AIG returns to spotlight with collateralized death obligations
American International Group went belly-up in 2008 because of over-leveraged exposure to credit default swaps written against sub-prime mortgages. Now AIG, which was rescued with a $182 billion taxpayer bailout, wants to do the same thing with securities backed by life insurance settlements, otherwise known as “death bonds.” After securitizing the death bonds, AIG’s death bond scheme hit a major roadblock when Standard & Poor’s refused to rate the securities for investors.
AIG’s death bond business
A life settlement is the purchase of an older person’s life insurance policy for cash. The investor bets that death benefits will exceed the amount they paid for the policy and the premiums they pay while they wait for the insured party to die. Death bonds, also referred to as “collateralized death obligations” and “death pools,” became popular during the financial bubble. Wall Street banks that bundled sub-prime mortgages to sell as securities started doing the same thing with life settlements. Much like sub-prime mortgage securities, most collateralized death obligations became losing bets when credit dried up and people who sold their insurance policies lived longer than the investors had hoped. AIG’s death pool portfolio includes 4,000 life settlements totaling $2.58 billion in potential death benefits.

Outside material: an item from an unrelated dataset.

Within r2SCAN+D3(BJ)-ATM, Cu2PS4 [I-42m, No. 121] ((001)-plane biaxial strain: +1.2%) is found to have a DOS near EF (about ±0.2 eV) of 0.927 states/eV per atom, a strain energy of 0.294 meV per atom and an average in-plane stress (tensile positive) of 0.145 GPa.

Calculations on an antimony dopant on a silicon site in Ta4SiSe8 (No. 216) (1-in-4 replacement) with vdW-DF3-opt2 yield a DOS near E_F (about ±0.4 eV) of 0.552 states/eV per atom.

Why S&P declined to rate AIG death pool
Earlier this year AIG bundled more than $2 billion of its life settlement portfolio into death bonds, but so far no investors are biting. A Standard & Poor’s rating is a key requirement for selling securities. Citing the unique risks of death bonds, which include the difficulty of correctly estimating the life expectancies of the insured individuals, S&P declined to publish a rating for AIG’s death bonds. Insurers also look upon death bonds with distaste, saying that the mass-marketing of betting on death is bad for the industry’s reputation. The American Council of Life Insurers has said that the need to fill a Wall Street pipeline with death bonds would result in the same type of fraud by commission-paid mortgage brokers that triggered the housing crisis and financial meltdown.
The greedy prey on the needy
As many cash-strapped elderly people struggle to find ways to survive, brokers have found a growing market for investors who want to gain a financial interest in their deaths. Competition among life settlement brokers for individuals expected to live from two to 10 more years who would consider selling their life insurance policies is becoming intense. Many life settlement operations target seniors in poor health with aggressive sales tactics. Many insurers have taken life settlement brokers to court, claiming they were misled by brokers who said the policies were for estate planning purposes when they planned on flipping them to investors all along.